As OP alluded to, they really push to congregate towards one destination plot. Where I think this hurts farms is you end up holding less deer. More food, more spread out, in theory makes it less predictable to hunt, however I think you can hold more deer, particularly more mature bucks. I am of the philosophy; the hunter only has to be right once so I am totally OK with the idea of hunting in one spot knowing the target deer may be feeding in another. At some point, done smartly, paths usually cross. I like my food spread all over the place where it makes sense, including fruit trees.
 
I've been on more than one farm that had a Higgens consultation (don't think it was Don himself). There are some things I don't agree with in their philosophy, particularly on a bigger farm. Certainly more than one way to skin a cat and differing opinions arnt necessarily wrong.

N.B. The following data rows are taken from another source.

Relaxed point defects in Mo3Ge4Si2 (Pnma)

Each is one defect in a periodic cell, named by the atoms that it adds and removes. Nearby atoms may have rearranged, and its site needn't be the most stable one. Unless it was free, the lattice is the bulk crystal's, which may come from another functional.

One interstitial H atom (Ge32HMo24Si16), relaxed in r2SCAN with the lattice free:
73
Lattice="0 6.8574 0 0.0069 0 8.5017 18.7647 -17.1435 0.0158" pbc="T T T"
Si 13.296 -9.421 0.287
Si 7.067 -6.002 0.311
Si 13.296 -6.012 0.287
Si 7.067 -2.573 0.311
Ge 0.854 0.854 0.334
Ge 0.854 4.286 0.334
Ge 15.115 -11.145 1.024
Ge 8.939 -7.716 1.063
Ge 15.185 -7.716 1.071
Ge 8.94 -4.287 1.063
Ge 2.764 -0.859 1.098
Ge 2.763 2.57 1.092
Mo 10.981 -9.43 1.399
Mo 10.981 -6.002 1.399
Mo 4.723 -2.573 1.431
Mo 4.723 0.855 1.431
Mo 17.167 -12.849 1.467
Mo 17.167 -9.44 1.467
H 16.977 -11.145 2.161
Mo 14.102 -12.86 2.775
Mo 14.102 -9.43 2.775
Mo 7.802 -6.002 2.758
Mo 7.802 -2.573 2.758
Mo 1.611 0.859 2.814
Mo 1.611 4.281 2.814
Ge 12.128 -7.716 3.109
Ge 5.82 -4.287 3.138
Ge 12.128 -4.287 3.109
Ge 5.819 -0.859 3.139
Ge 18.334 -14.574 3.163
Ge 18.455 -11.145 3.303
Si 16.436 -12.877 3.916
Si 16.436 -9.413 3.916
Ge 10.232 -6.002 3.881
Si 3.955 -2.576 3.914
Ge 10.232 -2.573 3.881
Si 3.955 0.858 3.914
Si 14.822 -11.145 4.54
Ge 8.533 -7.716 4.577
Si 14.811 -7.716 4.553
Ge 8.533 -4.287 4.576
Si 2.348 -0.859 4.572
Si 2.338 2.57 4.566
Ge 12.948 -9.431 5.318
Ge 6.639 -6.001 5.348
Ge 12.948 -6.002 5.318
Ge 6.639 -2.574 5.348
Ge 0.459 0.876 5.342
Ge 0.459 4.264 5.342
Mo 17.167 -11.145 5.648
Mo 17.166 -14.574 5.66
Mo 10.968 -7.716 5.698
Mo 10.967 -4.287 5.698
Mo 4.67 -0.859 5.684
Mo 4.669 2.57 5.684
Mo 14.041 -11.145 7.022
Mo 14.05 -7.716 7.034
Mo 1.593 -0.859 7.015
Mo 1.594 2.57 7.021
Mo 7.785 -4.287 7.059
Mo 7.785 -0.859 7.059
Ge 16.01 -12.857 7.352
Ge 16.01 -9.433 7.352
Ge 9.822 -6.001 7.392
Ge 3.589 -2.572 7.394
Ge 9.822 -2.574 7.392
Ge 3.589 0.855 7.394
Ge 17.92 -14.574 8.138
Ge 17.926 -11.145 8.122
Si 11.687 -7.716 8.144
Si 11.694 -4.287 8.146
Si 5.457 -4.287 8.167
Si 5.457 -0.859 8.167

As OP alluded to, they really push to congregate towards one destination plot. Where I think this hurts farms is you end up holding less deer. More food, more spread out, in theory makes it less predictable to hunt, however I think you can hold more deer, particularly more mature bucks. I am of the philosophy; the hunter only has to be right once so I am totally OK with the idea of hunting in one spot knowing the target deer may be feeding in another. At some point, done smartly, paths usually cross. I like my food spread all over the place where it makes sense, including fruit trees.
I like this and for a bait state and my layouts it makes more sense. My west wind set ups just don’t work effectively, the destination plot has no setups unless I hunt a very high quality sealed blind. The backside of the farm also has tillable and sets up great for west. Thanks on this, needed to hear it.
 
I’m working on combatting against the dip stick neighbors sloppy skills and corn piles. It’s a losing/very uphill battle. There’s no one close putting in fruit like I am, for my yearly budget…I’m taking the Higgins and everyone else’s advice of give them what they can’t find anywhere else.

.
 
I've been on more than one farm that had a Higgens consultation (don't think it was Don himself). There are some things I don't agree with in their philosophy, particularly on a bigger farm. Certainly more than one way to skin a cat and differing opinions arnt necessarily wrong.

As OP alluded to, they really push to congregate towards one destination plot. Where I think this hurts farms is you end up holding less deer. More food, more spread out, in theory makes it less predictable to hunt, however I think you can hold more deer, particularly more mature bucks. I am of the philosophy; the hunter only has to be right once so I am totally OK with the idea of hunting in one spot knowing the target deer may be feeding in another. At some point, done smartly, paths usually cross. I like my food spread all over the place where it makes sense, including fruit trees.
Sort of off topic, but I agree with this philosophy. It seems like most mature bucks hate social pressure (from other deer) most of the year. I have had the opportunity to hunt some big farms in the past that went from garbage to great with the reduction of social pressure. Putting all the deer in one plot seems to go against this observation. I'm not sure what state the op is in, but most people I am talking to in Iowa are saying the population is down so much it would be a non issue, at least for awhile. I also have permission to hunt a few small farms near my house. One is in the highest population density area with a lot of deer. Another is a couple miles away with mixed cattle pasture/row crop and very little traditional cover. There are more mature bucks in the latter.

I think it will depend on the way the 65 acres lays out whether or not you can build 2 different isolated spots or are held to one to make it work. It is certainly possible to build a daylight deer movement on 30 acres with the right layout of access, terrain, cover, and food. Sometimes the situation just isn't conducive to it.